The obvious candidate for copyout is the call to sooptcopyout just after kctl->getopt. But there’s a problem: sooptcopyout is passed the same sopt structure that was supplied to sooptcopyin, which means it will try to write the uninitialized data to the same address from which sooptcopyin tried to read the socket options earlier. And in order to force sooptcopyin to fail we supplied it with an invalid address. So how do we make sooptcopyout succeed where sooptcopyin failed?

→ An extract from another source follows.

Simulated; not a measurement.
{"formula": "Sr5P4", "space_group": "Cmce", "property": "refractive index and optical absorption", "method": {"name": "r²SCAN+rVV10 by independent particles, moved to HSE06's gap, without excitons, local fields, phonons or spin–orbit coupling", "program": "dft", "known_error": "In our tests on 54 crystals with direct gaps over 1.2 eV, it missed the refractive index measured below the gap by 3% on average, while Abbe numbers were about a quarter too high, and absorption near the edge was often only half the measured."}, "notes": ["Local fields, which are strong in a molecule or a molecular ion, would lower the index most along its bonds, and can halve the birefringence.", "The onsets share the error of HSE06's gap. In our tests on 150 semiconductors to which it gave 1 to 4 eV, HSE06 missed the measured gap by 0.3 eV on average, and was up to about 1 eV too narrow in ionic ones.", "Coordinates of k are in the reciprocal axes of the conventional cell."], "caution": "Some of these results are doubtful; see the notes after them.", "structure": {"cell": {"a": 15.729, "b": 7.918, "c": 7.963}, "sites": [["Sr", "4a", 0, 0, 0], ["Sr", "16g", 0.147, 0.1686, 0.3365], ["P", "8d", 0.1963, 0, 0], ["P", "8f", 0, 0.103, 0.6025]], "relaxed_in": "r²SCAN+rVV10", "starting_structure": "a guess, made by putting other elements into another crystal's structure, and relaxing or resizing it with learned potentials"}, "values": {"refractive_index_at_long_wavelengths": 2.7, "electronic_permittivity": 7.27, "refractive_index_at_589_nm": 3.15, "refractive_index_at_589_nm_by_polarisation": {"along a": 3.09, "along b": 3.14, "along c": 3.22}, "birefringence_at_long_wavelengths": 0.035, "birefringence_at_589_nm": 0.132, "abbe_number": null, "onset_of_direct_absorption_at_1_per_μm_eV": 1.96, "onset_above_band_gap_eV": 0.47, "onset_of_direct_absorption_at_10_per_μm_eV": 2.81, "direct_absorption_at_589_nm_per_μm": 2.7, "efficiency_of_an_ideal_solar_cell_0.5_μm_thick_by_direct_absorption_percent": 17.3}, "ground_state": {"method": "r²SCAN+rVV10", "program": "dft", "energy_above_hull_meV_per_atom": 0, "magnetic_order": "none"}, "notes_on_the_results": {"notes": ["Every transition is moved up by 0.47 eV, which makes the least direct gap 1.85 eV, as in HSE06. The band gap in HSE06 is 1.49 eV, and without phonons nothing is absorbed between the two.", "The transition across r²SCAN+rVV10's least direct gap, at a point near k = (0, 0.23, 0.18), is forbidden or nearly so: its Kane energy 2|p|²/m is under 0.01 eV. The first transition at that point whose mean Kane energy is 1 eV or more lies 1.14 eV higher.", "The polarisations' onsets lie close together: their spread, from where one reaches 1 per μm to where all do, is 0.06 eV.", "Up to 9 eV, the mean ε₂, smoothed, has peaks of 8.7 at 3.5 eV and 13 at 4.5 eV.", "Light of 589 nm lies above the direct gap, so the index there is the real part of a complex one, which we haven't tested and which can change fast with the wavelength. The mean index rises by 0.2894 from 656 to 486 nm, for an Abbe number of 7.4, which doesn't count, since the crystal absorbs at or near those wavelengths.", "Sunlight (AM1.5G) offers 29.3 mA/cm² above the band gap of 1.49 eV, of which a film 500 nm thick on a mirror, with no reflection at its front, absorbs 16.0 by direct transitions. With only the radiative loss of a perfect absorber with that gap, a film's efficiency would be 17.3%. With so indirect a gap a real film also absorbs with a phonon's help, as silicon does, and could be far more efficient.", "The remaining notes are on the crystal's structure and ground state.", "At its size, the gap in r²SCAN+rVV10 is typically 20 to 40% too narrow, by our tests, and can be under half the real one."]}, "run_times": {"this_property": ["HSE06 single point with band energies (18 atoms, 36 k-points, bands at 5 k-points): 30 s on 32 vCPUs (AMD EPYC).", "r²SCAN+rVV10 single point with independent-particle optics, 2 runs (18 atoms, 36 k-points): 52 s (1 k-point for the optics, 78 empty bands) and 9.2 min (139 empty bands) on 4 vCPUs (AMD EPYC).", "Together these used 56 vCPU-minutes."]}}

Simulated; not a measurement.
{"formula": "Hg3CdBr8", "space_group": "R-3m", "property": "relaxed structure and formation energy", "method": {"name": "r²SCAN+rVV10", "program": "dft", "known_error": "On layered crystals in our tests, it missed measured formation enthalpies by 0.08 eV per atom and volumes by 1.9% on average. Its competing phases and elements may have used any of our builds. Put on one zero, their energies agreed within 0.13 meV per atom in nine of ten, but about one magnetic run in fifty ended in another state."}, "notes": ["The values with spin–orbit coupling rest on a further run, with no atom moved. All the others leave it out.", "The hull is built from a list of measured and predicted phases of these elements, in the same method. Most of those were relaxed by a learned potential and then loosely by DFT, which in a few left the potential's cell as it was.", "A label such as Br1 counts that element's sites, in the structure's order.", "The formation energy is relative to solid Hg, hcp Cd and solid Br₂.", "Our list of phases has no other structure of this formula, so none was compared.", "The gap of a halide in r²SCAN+rVV10 is typically 25 to 35% too narrow, by our tests.", "With spin–orbit coupling a gap in r²SCAN+rVV10 is usually too narrow, so it needn't be nearer the real one than the gap without."], "values": {"formation_energy_eV_per_atom": -0.653, "energy_above_hull_meV_per_atom": 16, "cohesive_energy_eV_per_atom": 1.94, "band_gap_eV": 2.05, "gap_is_direct": true, "least_direct_gap_eV": 2.05, "density_g_per_cm3": 6.39, "volume_Å3_per_atom": 29.31, "magnetic_order": "none", "formation_energy_with_spin_orbit_eV_per_atom": -0.645, "band_gap_with_spin_orbit_eV": 1.93, "least_direct_gap_with_spin_orbit_eV": 1.93, "dimensions_of_bonding": 2, "is_polar": false, "nearest_neighbours_Å": {"Cd–Br": 2.79, "Hg–Br": 2.81}, "neighbours": {"Hg": "6 Br (2 at 2.81 and 4 at 2.82 Å) [HgBr₆ octahedron]", "Cd": "6 Br at 2.79 Å [CdBr₆ octahedron]", "Br1": "3 Hg at 2.81 Å", "Br2": "1 Cd at 2.79 Å and 2 Hg at 2.82 Å"}, "lowest_mixture_of_other_formulas": [{"formula": "HgBr2", "space_group": "Cmc2_1", "share_of_atoms": 0.75, "formation_energy_eV_per_atom": -0.542, "structure_is_from": "the Materials Project"}, {"formula": "CdBr2", "space_group": "P6_3mc", "share_of_atoms": 0.25, "formation_energy_eV_per_atom": -1.048, "structure_is_from": "the Materials Project"}], "energy_above_that_mixture_meV_per_atom": 16}, "structure": {"cell": {"a": 8.046, "c": 18.819}, "sites": [["Hg", "9d", 0.5, 0, 0.5], ["Cd", "3b", 0, 0, 0.5], ["Br", "6c", 0, 0, 0.2512], ["Br", "18h", 0.1645, 0.8355, 0.5842]], "relaxed_in": "r²SCAN+rVV10", "before_relaxation": {"source": "a calculated one from the Alexandria database", "space_group": "C2/m", "cell": {"a": 14.509, "b": 8.11, "c": 8.247, "beta": 124.31}, "sites": [["Hg", "2a", 0, 0, 0], ["Hg", "4e", 0.25, 0.25, 0], ["Cd", "2b", 0, 0.5, 0], ["Br", "4i", 0.2495, 0, 0.2339], ["Br", "4i", 0.2607, 0, 0.7682], ["Br", "8j", 0.0026, 0.2503, 0.7664]]}}, "notes_on_the_results": {"notes": ["DFT reaches this structure both by itself and after a learned potential has taken the relaxation's first steps. No distortion of lower symmetry was looked for, except any that an order of spins or orbitals brings, so the crystal may be unstable against one.", "The crystal's relaxation began in space group C2/m with 12 atoms in the primitive cell, and ended within 0.03 Å of the higher symmetry of space group R-3m.", "Through its 6 Br, Hg shares edges with 4 Hg and 2 Cd. Through its 6 Br, Cd shares edges with 6 Hg.", "The strongest bonds, judged by their lengths, form layers, and the shortest contact between those is Br–Br at 3.85 Å.", "No moments survive from a start with parallel spins.", "The band gap is direct, at Γ."]}, "run_times": {"relaxation_and_ground_state": ["The learned potential PET-MAD, first guess at the structure, which DFT may not use (12 atoms): 10 s on 4 vCPUs (AMD EPYC).", "r²SCAN+rVV10 single point, 3 runs (12 atoms): from 10 s (24 k-points) to 21 s (3×3×3 k-mesh, spin-polarised) on 4 vCPUs (Intel Xeon), summing to 51 s.", "r²SCAN+rVV10 relaxation, 3 runs (12 atoms): from 6 s (24 k-points, 5 steps) to 13 s (120 k-points, 2 steps) on 16 vCPUs (Intel Xeon), summing to 30 s.", "r²SCAN+rVV10 relaxation (12 atoms, 16 k-points, 6 steps): 28 s on 4 vCPUs (Intel Xeon).", "r²SCAN+rVV10 single point with band energies (12 atoms, 3×3×3 k-mesh, bands at 76 k-points): 9 s on 16 vCPUs (Intel Xeon).", "r²SCAN+rVV10 single point with band energies (12 atoms, 3×3×3 k-mesh, bands at 20 k-points): 14 s on 4 vCPUs (Intel Xeon).", "r²SCAN+rVV10+SOC single point with band energies, 2 runs (12 atoms, 24 k-points): 13 s (bands at 12 k-points) and 14 s (with a search for the band edges over many further k-points) on 16 vCPUs (Intel Xeon).", "Together these used 24 vCPU-minutes."]}}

At this point I remembered to consider parallelism. Would it be possible to make the memory address valid in between the calls to sooptcopyin and sooptcopyout? To do that, we’d need to call getsockopt with an unmapped address, and while getsockopt is running in the kernel, call mach_vm_allocate on another thread to map that address. That way, the address would be unmapped when sooptcopyin is called, causing it to fail, but mapped when sooptcopyout is called, allowing the copyout of uninitialized kernel heap data to succeed.

However, there’s one more thing we need to check: does the uninitialized heap data actually make it all the way to the call to sooptcopyout? There’s an intervening call to kctl->getopt which could overwrite the uninitialized data or change the length of the data to copy out to userspace. The actual implementation of kctl->getopt is determined by what type of control socket we’re operating on. Thus, in order to reach sooptcopyout with the uninitialized data intact, we need to find a kernel control socket with a getopt implementation that:

  1. does not overwrite the whole data buffer;
  2. does not shorten the data buffer; and
  3. returns success (that is, 0).

Fortunately, it didn’t take much searching to find a candidate: the function necp_ctl_getopt, which is the getopt implementation for NECP kernel control sockets, simply returns 0 without processing the data buffer at all.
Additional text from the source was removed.